DCLG confirmed last week that all local authorities will be required to maintain brownfield planning registers, through which developers can apply for planning permission in principle.
The confirmation has been a while coming – the proposals were first announced in July 2015. After a series of local authority pilots and a consultation in 2016, the Government announced the intention to implement the proposals last Monday, with Housing Minister Gavin Barwell saying:
“We need to build more homes in this country so making sure that we re-use brownfield land is crucial. We want to bring life back to abandoned sites, create thousands more homes and help protect our valued countryside. These new registers will give local authorities and developers the tools to do this.”
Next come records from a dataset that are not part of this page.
Task: estimate the r2SCAN result for Ti2CAl MAX phase (P63/mmc).
Answer: density of states within about 0.2 eV of the Fermi level 0.333 states/eV per atom

Q: What does HSE06 give for trigonal MgGeN2 (P3m1) (+3% biaxial strain in the (0001) plane)?
A: The calculated smallest direct gap is 1.032 eV.
In the lab, MgGeN2 (Pna21) shows a band gap of 4.28 eV (film, optical transmittance).

Q: What does PBEsol give for NbTaAl2 (I4/mmm) (remark: doubtful: the cell is unstable against strain in DFT)?
A: The elastic constant C11 is 178.1 GPa, the elastic constant C12 is 201.2 GPa, the elastic constant C13 is 114.7 GPa, the elastic constant C33 is 227.8 GPa and the elastic constant C44 is 113.2 GPa.

Task: estimate the WC result for epsilon-HfH2.
Answer: density of states within about 0.4 eV of the Fermi level 0.184 states/eV per atom

Q: What does SevenNet-0 (machine-learned potential) give for hexagonal NbMoSiC (P-6m2)?
A: The elastic constant C44 is 89.05 GPa, the Poisson's ratio (Hill average) is 0.389, the longitudinal speed of sound in a polycrystal is 6.628 km/s, the transverse speed of sound in a polycrystal is 2.830 km/s and the elastic Debye temperature is 399.4 K.

Q: What does LDA give for HfZr3N4 (P-6m2)?
A: The energy of formation is -2.15 eV/atom.

Task: estimate the HSE06@PBE result for zinc-blende AlP.
Answer: calculated band gap 2.31 eV
In experiments on it, the band gap is 2.41 eV (adamantine, 300 K).

Q: What does vdW-DF-C09 give for trigonal PbAg2S2 (P-3m1)?
A: The volume is 21.5 Å³/atom.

First-principles data

DFT-HSE06 predicts that interstitial vanadium diffusion in diamond cubic Si (path: the lowest for long-range travel, charge +2) (remark: the same calculation in r2SCAN missed its lab check) has a minimum eigenvalue of ΔPij = Pij(saddle) − ⟨Pij(ground state)⟩, averaged over orientations, P being the elastic dipole tensor (positive for expansion) of 1.3 eV, an intermediate principal component of the activation elastic dipole, saddle point minus orientation-averaged ground state (positive if it expands the crystal) of 5.9 eV and a max. principal value of the migration dipole tensor, transition state minus orientational average of the ground state (> 0 for expansion) of 6.6 eV.

HISS gives interstitial H in zinc-blende InP (F-43m) (net spin 1 μB at charge 0 and 0 μB at charge -1, in a metastable form at charge 0) (remark: one charge is never the lowest (negative U); such values missed their lab check) a vertical PL energy, conduction band electron captured by the defect at q = 0 of 0.46 eV, a vertical photoionisation energy for electron release from charge state -1 of 1.53 eV, a vertical emission energy for radiative capture of a hole by the defect in charge state -1 of 0.20 eV and a vertical photoionization energy for hole emission from charge state 0 of 1.27 eV.

PBEsol + Landauer transport gives the fcc Cu Σ3(111)[1-10] symmetric tilt GB (coherent twin) with Si solute (substituting for Cu, 1.51 solute atoms per nm²) (remark: the same calculation in r2SCAN missed its lab check on pure metals' clean boundaries; the solute hardly binds there; the solute's site lies off the boundary plane; may not be converged) a RA_doped − RA_clean of 0.0497 fΩ m², a RA product of 0.0764 fΩ m², a 1 − T̄ (T̄ = mean electron transmission probability) of 7.85 % and a specific Landauer conductance (per unit area) of 1.027 ×10¹⁵ S/m².

RPBE//rev-vdW-DF2 predicts that cleavage of hydrogen from surface-bound CHOH, with COH and H both staying adsorbed, on C54-TiSi₂(111) terminated by silicon (remark: not checked against measurements) has a surface reaction energy ΔE, each adsorbate in its own cell of 0.22 eV.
Computed values

compound & symmetry & case & method & remark & result & experimental value \\
\hline
MoO3-II & P21/m & P substituting for O (site 2 of 3), 1 in 24 & r²SCAN+rVV10 & - & ΔE_sub 4.98 eV & - \\
NiCu & C2/m & (110) surface, 9.6 Å film & DFT-PBE & - & average DOS within approximately ±0.2 eV of the Fermi level 1.188 states/eV per atom; DOS spin polarization near EF -60.83 %; largest atomic spin magnetic moment 0.528 μ_B & - \\
Au₃CuIn₂ & P4mm, #99 & - & SevenNet-0 (machine-learned potential) & - & elastic tensor component C44 14.29 GPa; ν (Hill average) 0.458 & - \\
GST-124 & R3m, #160 & nanosheet, 2L & rev-vdW-DF2 & - & mean nearest-neighbour distance 2.978 Å; thickness d from the bottommost to the topmost atom 25.09 Å; avg. interlayer spacing 14.00 Å & - \\
iridium monosilicide & P2₁3, #198 & Fe incorporated on the Ir sublattice (Fe(Ir)), substitution level 1/16 & MACE-MPA-0+D3(BJ) (machine-learned potential) & - & ΔE_sub 0.20 eV & - \\
ThPd₂Si₂ & - & (100)-oriented film, around 10 angstroms thick, outermost palladium swapped out for nickel & DFT (LDA) & - & theoretical bandgap 0.00 eV & - \\
Ag₂In₅ & C2/m, #12 & - & DFT-r2SCAN & - & average DOS within approximately ±0.2 eV of the Fermi level 0.381 states/eV per atom & - \\
cubic elpasolite Rb₂KVF₆ & - & O incorporated on the F sublattice (O(F)), 16.7% O substitution & PW91 & - & average DOS within approximately ±0.4 eV of the Fermi level 0.040 states/eV per atom; DOS spin polarization near EF 99.94 %; net spin magnetisation per cell 1 μ_B; largest atomic spin magnetic moment 1.007 μ_B & - \\
InGa2Al3P3As3 & Cm & - & DFT-PBEsol & - & crystal density 4.050 g cm⁻³; mean nearest-neighbour distance 2.400 Å; a 6.899 Å; unit-cell parameter b 11.95 Å; lattice parameter c 6.886 Å; conventional-cell β 109.5 deg & - \\
ZrTa₂C₃ & P3̄m1, #164 & Ti incorporated on the Ta sublattice (Ti(Ta)), substitution level 1/8 & optB88-vdW & - & average DOS within approximately ±0.4 eV of the Fermi level 0.282 states/eV per atom & - \\
Mo₂SSe₃ & Imm2, #44 & neutral Mo vacancy defect (v(Mo)) (next to 4 S and 2 Se), simulation box of 24 atoms & r²SCAN+D3(BJ) & doubtful: the moment doesn't fit the electron count, so bands are partly filled on this k-mesh & net spin magnetisation per cell 2.124 μ_B; largest atomic spin magnetic moment 0.363 μ_B & - \\
NaLiY₂O₄ & P2₁, #4 & neutral Na antisite on the Y site (Na(Y)) (site 2 of 2), simulation box of 32 atoms & DFT-PBEsol & - & net spin magnetisation per cell 1.999 μ_B; largest atomic spin magnetic moment 0.173 μ_B & - \\
In2Al3P2As3 & R3m & (11-20) surface, 4.1 Å film & DFT-PBEsol & - & electron affinity 3.74 eV & - \\
CdI2-type stannic selenide & - & - & r²SCAN+D3(BJ) & - & theoretical bandgap 0.94 eV & band gap 1.0 eV \\
CoAl₆ & - & (001)-oriented film, around 13 angstroms thick, outermost aluminum swapped out for gallium & optB86b-vdW & - & work function φ 4.30 eV & - \\
AuIn₄(100) surface & C2/m, #12 & 12.1 Å thick & rSCAN & - & theoretical bandgap 0.00 eV & - \\
GeSi₂N₄(010) surface & P2₁/m, #11 & 4.5 Å thick & HSE06@PBE & - & theoretical smallest valence-to-conduction band gap at the same k-point 1.889 eV & - \\
alpha-dibismuth triselenide & - & nanosheet, 2L & DFT (LDA) & - & ionization potential 5.90 eV & - \\
HfVO₄ & Cmmm, #65 & - & DFT-PBEsol & - & cell volume per atom 11.0 A^3/atom & - \\
ReSSe & P3̄m1, #164 & - & PBE+D3(BJ) & - & average DOS within approximately ±0.2 eV of the Fermi level 0.565 states/eV per atom & - \\
YScNb₂O₈ & P2, #3 & - & DFT-r2SCAN & doubtful & me* 2.21 m_0 & - \\
Sn₂Pb₂P₂BrCl & P2/m, #10 & - & PET-OMAD-S (machine-learned potential) & - & cell volume per atom 26.8 A^3/atom & - \\
WMoSe₃Te & - & nanosheet & HSE03 & doubtful & ionization potential 5.56 eV & - \\
SnGeSeTe & Pmc21 & sheet, 4 layers & HSE06@PBE & doubtful & ionization potential 4.51 eV & - \\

DFT results

formula  symmetry  system  method  result
wurtzite GaN  P63mc  complex of a germanium-for-gallium substitution and an arsenic-for-nitrogen substitution  DFT (r2SCAN)  ΔE relative to the closest pair (lowest found, q = +1, d = 3.23 Å) 0.31 eV; ΔE relative to the closest pair (lowest found, q = +1, d = 3.73 Å) 0.20 eV; ΔE relative to the closest pair (lowest found, q = +1, d = 3.74 Å) 0.17 eV; ΔE relative to the closest pair (lowest found, q = +1, d = 4.54 Å) 0.13 eV
monoclinic HfO2  -  complex of a tungsten-for-hafnium substitution and a tin-for-hafnium substitution  DFT (r2SCAN)  ΔE relative to the closest pair (lowest found, q = +2, d = 4.54 Å) 0.20 eV
monoclinic ZrO2  -  complex of a fluorine-for-oxygen substitution and a calcium-for-zirconium substitution  DFT (r2SCAN)  ΔE relative to the closest pair (lowest found, q = -1, d = 3.61 Å) 0.50 eV; ΔE relative to the closest pair (lowest found, q = -1, d = 3.75 Å) 0.56 eV; ΔE relative to the closest pair (lowest found, q = -1, d = 3.96 Å) 0.52 eV; ΔE relative to the closest pair (lowest found, q = -1, d = 4.31 Å) 0.55 eV; ΔE relative to the closest pair (lowest found, q = -1, d = 4.57 Å) 0.54 eV; ΔE relative to the closest pair (lowest found, q = -1, d = 4.81 Å) 0.51 eV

DFT results

Q: What does PBEsol give for a neutral H interstitial in tetragonal Nb$_{5}$Mo$_{4}$Al intermetallic (P4/mmm) (40-site supercell)?
A: The density of electronic states g(E) within roughly 0.4 eV on either side of the Fermi level is 0.647 states/eV per atom.

Task: estimate the PBEsol result for monoclinic TaNb$_{5}$As$_{2}$P$_{4}$ (Cm).
Answer: density of electronic states g(E) within roughly 0.4 eV on either side of the Fermi level 0.245 states/eV per atom

Task: estimate the HSE06 result for neutral Nb on the W site in orthorhombic Ta$_{3}$NbW$_{2}$Ru$_{2}$ intermetallic (Pmm2) (32-site supercell).
Answer: density of electronic states g(E) within roughly 0.4 eV on either side of the Fermi level 0.342 states/eV per atom

Q: What does PBEsol give for a Si-for-Ge substitution in tetragonal ruthenium zinc gallium germanide (Ru$_{4}$Zn$_{2}$GaGe) (P4/mmm) (site fraction 1/4)?
A: The density of electronic states g(E) within roughly 0.4 eV on either side of the Fermi level is 0.976 states/eV per atom.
DFT results

AgPd3 (space group Pm-3m) by EAM (force field) → Debye temperature from elastic wave velocities 260.6 K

Formula  Space group  System  expt.  Method  Remark  Electron affinity [eV]
Ga3PAsSb  Cm  (010)-oriented surface, 6.2 Å thick layer  -  PBE+D3(BJ)  -  4.68
α-SnO  P4/nmm  sheet, 2 layers  SnO (P4/nmm): electron affinity = 3.8 eV (printed film about 4 nm thick, UPS)  r2SCAN+D3(BJ)  -  3.50
ZrOSe  P4/nmm  (100) surface, 7.3 Å film  -  DFT-r2SCAN  -  3.89
In2GaP2As  Imm2  (010) surface, 12.3 Å film  -  DFT-PBEsol  -  4.09
Ga2AlP3  P3m1  (11-20)-oriented surface, 3.8 Å thick layer  -  DFT (LDA)  -  4.04
ScInN2  -  (11-20)-oriented film, t ≈ 7 Å, outermost Sc atoms replaced with Al  -  RPBE  -  3.93
InGaSSe  R3m  two-dimensional (2D) nanosheet, 2 ML  -  HSE03  -  4.36
In2GaN3  P3m1  (11-20)-oriented surface, 6.8 Å thick layer  -  DFT-PBE  -  4.53
InScO3  C2/m  (100)-oriented surface, 23.0 Å thick layer  -  DFT-PBEsol  -  4.11
vacancy-ordered double perovskite Cs2PtBr6  Fm-3m  (110)-oriented surface, 15.6 Å thick layer  -  DFT-r2SCAN  -  5.08
InGa3N4  Cm  (010)-oriented surface, 4.9 Å thick layer  -  optB86b-vdW  -  4.78
GaTe  -  neutral Ga_{Te} in a sheet, 36 atoms per supercell  -  DFT-HSE06  doubtful  4.66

DFT results

1. Sc2GeSe4 (P1, no. 1), P1 atomic arrangement with 61% mixed pairs: DFT (r2SCAN) formation enthalpy -1.40 eV atom⁻¹
2. Ba2Au6In (Fm-3m): DFT (LDA) (remark: doubtful: it includes the strain energy of another functional's geometry) formation enthalpy -0.48 eV atom⁻¹
3. GaPtCoU2 (Pmc21, no. 26): DFT (r2SCAN) (remark: doubtful: it includes the strain energy of another functional's geometry) formation enthalpy -0.38 eV atom⁻¹
4. ZnPd2Y (R-3m, no. 166): PET-OMAD-S (machine-learned potential) formation enthalpy -0.75 eV atom⁻¹
5. Hg5ZnBe2S8 (C2, no. 5): DFT-PBEsol formation enthalpy -0.46 eV atom⁻¹
6. SnTe2 (Fd-3m): DFT-PBEsol formation enthalpy -0.11 eV atom⁻¹
7. PbHg5S3Se3 (P3m1, no. 156): hybrid DFT (HSE06) (remark: doubtful: it includes the strain energy of another functional's geometry) formation enthalpy -0.26 eV atom⁻¹
8. AgSb2Br12 (P-1): HSE06+D3(BJ) formation enthalpy -0.56 eV atom⁻¹
9. Al5P2As3 (Imm2, no. 44): DFT (r2SCAN) formation enthalpy -0.67 eV atom⁻¹
10. ZnSbP (P3m1, no. 156): RPA@r2SCAN formation enthalpy 0.11 eV atom⁻¹
11. AuIF6 (R-3, no. 148): DFT-PBEsol formation enthalpy -1.25 eV atom⁻¹
12. PdPtBa4 (C2/m, no. 12): BEEF-vdW formation enthalpy -0.60 eV atom⁻¹
13. TaLaSr2O6 (R-3, no. 148): DFT (r2SCAN) formation enthalpy -3.40 eV atom⁻¹
14. GaAg (Pm-3m, no. 221): GAM formation enthalpy -0.07 eV atom⁻¹
15. Na6GeSO8 (I41/amd, no. 141): MACE-MPA-0 (machine-learned potential) formation enthalpy -1.84 eV atom⁻¹
16. CdSn2S3 (Cmmm, no. 65), Cmmm site ordering: DFT (r2SCAN) formation enthalpy -0.50 eV atom⁻¹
## HfCd6O8 in Fm-3m
r2SCAN results
formation energy from the elements: -1.7 eV/atom

## In4N2PAs in Pm
SG4 results
density of electronic states g(E) within roughly 0.2 eV on either side of the Fermi level: 0.162 states/eV per atom

## Ag2Ga2S3Te in C2, +1.5% biaxial strain in the (010) plane
revPBE0 results
cell volume per atom: 25 A^3/atom

## CdPd2Ca2 in Immm
r²SCAN+D3(BJ)-ATM results
formation energy from the elements: -0.7 eV/atom

## MoReS3Te in P3m1
vdW-DF3-opt1 results
density of electronic states g(E) within roughly 0.2 eV on either side of the Fermi level: 0.362 states/eV per atom

## MoTaCN in Imm2
PBEsol+DMFT results
highest long-lived on-site d-electron moment in the paramagnetic (PM) phase: 0.000 μ_B
max. instantaneous d moment: 1.695 μ_B
m*/m_band: 1.065

## Na4AuBr3 in Cmmm
PBEsol results
formation energy from the elements: -1.2 eV/atom

## CuAgYSi2 in I-4m2
PBEsol results
min. optical phonon freq. at Γ (imag. as negative): 117.0 cm^-1
phonon-limited basal-plane resistivity at 300 K: 10.16 uOhm cm
c-axis electron-phonon resistivity at 300 K: 11.83 uOhm cm
electron-phonon coupling constant λ: 0.180
electronic mean free path ℓ at 300 K: 19.47 nm

## WNb in Cmmm
r2SCAN results
electron-phonon coupling constant λ: 0.299
electronic mean free path ℓ at 300 K: 14.10 nm

## TiHfOS in P63mc
MACE-MPA-0 (machine-learned potential) results
remark: doubtful: it relaxed to a cell whose proportions differ from the given one's by over 8%
C44: 66.70 GPa
Poisson's ratio from the Hill-averaged bulk and shear moduli: 0.321
longitudinal sound speed in the polycrystalline material: 5.152 km s⁻¹
isotropic aggregate VS: 2.647 km s⁻¹
θD from elastic constants: 371.1 K

## In3PtBa in I4mm
SevenNet-l3i5 (machine-learned potential) results
min. optical phonon freq. at Γ (imag. as negative): 41.62 cm^-1

## ordered Ge0.25Si0.75O2 in P2/m
r²SCAN+rVV10 results
theoretical direct gap Eg,dir: 4.811 eV

## CaBa5 in P4/mmm
AM05 results
cell volume per atom: 53 A^3/atom

## FeSc5Se6 in P-31m, at the lattice parameters of Sc5FeTe6
PBEsol+SOC results
theoretical electronic band gap: 0.0 eV

## SnIn2Se5 in P1
r2SCAN results
min. optical phonon freq. at Γ (imag. as negative): 31.05 cm^-1

## ordered Au2Te0.5Se2.5 in I4/m
r2SCAN results
min. optical phonon freq. at Γ (imag. as negative): -30.88 cm^-1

crystal & space group & case & method & remark & result \\
\hline
Si & Fd-3m & recoiling Si atom, bonded to 4 Si, 144-atom cell at 0 K, kicked about 3° off [-2-1-1], 59° from pointing at a bonded neighbour, on a line that passes 0.8 Å from the Si atom 4.4 Å ahead, one trajectory after a recoil of 11.9 eV & r2SCAN molecular dynamics & - & primary knock-on atom (PKA) kinetic energy E$_{k}$ at a simulation time of 3.75 fs 11.28 eV; primary knock-on atom (PKA) kinetic energy E$_{k}$ at a simulation time of 5.03 fs 10.88 eV; primary knock-on atom (PKA) kinetic energy E$_{k}$ at a simulation time of 7.66 fs 9.95 eV; primary knock-on atom (PKA) kinetic energy E$_{k}$ at a simulation time of 11.84 fs 8.63 eV; primary knock-on atom (PKA) kinetic energy E$_{k}$ at a simulation time of 16.32 fs 7.66 eV; primary knock-on atom (PKA) kinetic energy E$_{k}$ at a simulation time of 24.39 fs 6.11 eV \\
Si3N4 & - & recoiling N atom, β-Si3N4 structure, on a threefold axis, bonded to 3 Si, 182-atom cell at 0 K, kicked about 3° off [-1010], 50° from pointing at a bonded neighbour, on a line that passes 1.3 Å from the Si atom 1.1 Å ahead, one trajectory after a recoil of 14.3 eV & r2SCAN molecular dynamics & - & primary knock-on atom (PKA) kinetic energy E$_{k}$ at a simulation time of 2.43 fs 12.59 eV; primary knock-on atom (PKA) kinetic energy E$_{k}$ at a simulation time of 4.18 fs 10.25 eV; primary knock-on atom (PKA) kinetic energy E$_{k}$ at a simulation time of 5.13 fs 9.02 eV; primary knock-on atom (PKA) kinetic energy E$_{k}$ at a simulation time of 8.36 fs 6.24 eV; primary knock-on atom (PKA) kinetic energy E$_{k}$ at a simulation time of 12.24 fs 4.16 eV; primary knock-on atom (PKA) kinetic energy E$_{k}$ at a simulation time of 17.06 fs 2.71 eV \\
SiC & P6$_{3}$mc, hexagonal & struck Si lattice atom, 4H polytype, on one of the polytype's inequivalent sites, bonded to 4 C, 192-atom cell at 0 K, kicked about 3° off the line of one of its bonds, away from that neighbour, 69° from pointing at a bonded neighbour, 69° from the c axis, on a line that passes 1.6 Å from the C atom 3.2 Å ahead, one trajectory after a recoil of 24.8 eV & r2SCAN molecular dynamics & - & primary knock-on atom (PKA) kinetic energy E$_{k}$ at a simulation time of 3.45 fs 23.01 eV; primary knock-on atom (PKA) kinetic energy E$_{k}$ at a simulation time of 5.18 fs 21.48 eV; primary knock-on atom (PKA) kinetic energy E$_{k}$ at a simulation time of 7.87 fs 19.07 eV; primary knock-on atom (PKA) kinetic energy E$_{k}$ at a simulation time of 11.68 fs 15.07 eV; primary knock-on atom (PKA) kinetic energy E$_{k}$ at a simulation time of 17.05 fs 8.88 eV; primary knock-on atom (PKA) kinetic energy E$_{k}$ at a simulation time of 25.52 fs 3.52 eV \\
HfO$_{2}$ & - & struck O lattice atom, monoclinic baddeleyite structure, axes a < b < c, β = 99°, bonded to 4 Hf, 192-atom cell at 0 K, kicked about 3° off [001], 50° from pointing at a bonded neighbour, on a line that passes 0.2 Å from the O atom 2.6 Å ahead, one trajectory after a recoil of 20.6 eV & r2SCAN molecular dynamics & may be off, as a trajectory didn't conserve energy well & primary knock-on atom (PKA) kinetic energy E$_{k}$ at a simulation time of 2.88 fs 19.06 eV; primary knock-on atom (PKA) kinetic energy E$_{k}$ at a simulation time of 3.62 fs 18.16 eV; primary knock-on atom (PKA) kinetic energy E$_{k}$ at a simulation time of 5.98 fs 14.20 eV; primary knock-on atom (PKA) kinetic energy E$_{k}$ at a simulation time of 8.74 fs 9.33 eV; primary knock-on atom (PKA) kinetic energy E$_{k}$ at a simulation time of 12.18 fs 6.03 eV; primary knock-on atom (PKA) kinetic energy E$_{k}$ at a simulation time of 19.37 fs 3.23 eV \\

DFT results

Formula & Space group & System & Functional & Result & expt. \\
\hline
Mg1 O2 Sn1 & Imma, orthorhombic & +1.5% strain along [010], no Poisson relaxation & SevenNet-l3i5+D3(BJ) (machine-learned potential) & strain energy per atom 2.194 meV per atom; uniaxial normal stress (compression negative) 2.796 GPa & - \\
rock-salt ZnO & Fm-3m & - & vdW-DF-cx & volume 9.8 A^3/atom & ZnO (P63mc): volume 11.90 Å³/atom (298 K, diffraction) \\
Ge1 Si7 & Cm, monoclinic & +1.2% isotropic strain within the (001) plane & PBEsol & volume 20.8 A^3/atom & - \\
Ge3 Mn2 Ni2 Sc4 & Cmcm, orthorhombic & - & PBE & net spin moment 0.44 Bohr magnetons per atom & - \\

compound  case  functional  electronic density of states near the Fermi level (within about 0.2 eV) [states/eV per atom]
tantalum(IV) sulfide (TaS2)  nanosheet, 2L, parallel, top-layer S over bottom-layer Ta  LDA  0.703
DFT results

SCAN gives ScRhIn5 in P4/mmm a calculated E_gap of 0.00 eV. rVV10 predicts that triclinic tetrathiafulvalene (C6H4S4) (P = 4 GPa) has a calculated E_gap of 1.26 eV.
Computed values

compound & symmetry & functional & isochoric specific heat at 298 K [J/(g K)] \\
\hline
FeH2P2O7 & #15 & r2SCAN+U & 0.725 \\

Computed values

amorphous InGaZnO4, In atom (with a share of the trapped electrons; neighbours O at 2.08, 2.18, 2.21 and 2.27 Å; nearest metal Zn at 3.02 Å; 1.75 Å from the defect) at an O vacancy (charge 0; the missing O was bonded to 3 In; nearest metals In at 1.7 Å, In at 1.8 Å, In at 2.1 Å, Zn at 3.1 Å and In at 3.2 Å); r2SCAN meta-GGA (remark: such values missed their lab check, which had only other elements; a learned potential made the glass); ¹¹⁵In NMR quadrupolar coupling parameter C_Q: 348 MHz; ηQ: 0.69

The new regulations, due to come into force later this Spring, will require local authorities to produce and maintain up-to-date, publicly available registers of brownfield sites available for housing locally. Sites on the brownfield register will be eligible for permission in principle, although the process by which this can be achieved has not yet been fixed. The Government’s response to the 2016 consultation notes that:
“Secondary legislation will require engagement with communities and statutory agencies as part of the process for granting permission in principle through plans and registers and on application…We recognise the concerns about ensuring appropriate levels of engagement with communities and statutory agencies at the technical details stage and will mandate such engagement at this stage.”
There will be devils in this forthcoming detail – the Government faces a tricky balancing act with engagement requirements for permission in principle. If engagement requirements are too light, Ministers could be of accused of undermining localism; if they are too robust developers may conclude that the process is just as complex as submitting a standard planning application. This still needs to be worked through, two years after the Government first announced the policy.